Society and Environment, Washington State University, since 1970s – with consumption focus since 2012
Lecturer: Emily Huddart Kennedy
Program: undergraduate level, sociology
Duration: 1 semester (16 weeks), 160m per week
Class size: 25 students,
Focus: theories and concepts relevant to environmental sociology, with a focus on consumption.
Themes: Includes the history of Environmental Sociology, treadmill of production theories, ecological modernization theories, social practice theories, key concepts in environmental sociology including neoliberalism, citizen-consumer hybrid, consumption, environmental justice, ecological citizenship, eco-feminism, and social movements.
Novel approach: on the first day of class, students are invited to write down what environmental issues are worrisome to them, what is in their power to address, and what they do on a daily basis to improve the issue(s); at the end of the course, they revisit their letters. The purpose is to help students recognize the individualization of environmental responsibility and how their consumption choices are embedded in socio-cultural contexts.

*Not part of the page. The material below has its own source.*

crystal & space group & system & theory & result \\
\hline
InSb3Te6 & - & P dopant on a Te site (PTe) (site 5 of 6) in a sheet, P doping level: 8.33% & PBEsol & calculated E_gap (HOMO-LUMO) 0.000 eV \\
Sc2ZnSnO6 & R3, no. 146 & N dopant on an O site (NO) (site 2 of 2), N doping level: 8.33% & HSE03 & calculated E_gap (HOMO-LUMO) 2.093 eV; net μ_spin per cell 1 μ_B; largest single-site spin moment (m_max) 0.555 μ_B \\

Student evaluation: three modalities:
8-10 page term Paper (35%), with feedback from student peers (10%);
Two in-class exams, based on essays or short answers (40%);
Class participation and reading assignments (20%)
Course evaluation: the students found it challenging to consider questions of power and inequality in relation to (un)sustainable consumption (as opposed to students who received a similar course at the University of Alberta and were engaged by the critical perspective).
Challenge: empirical evidence of consumption patterns locally, state-level, nationally and internationally is lacking. Also, literature describing race, class, and gender dimensions of unsustainable and sustainable consumption.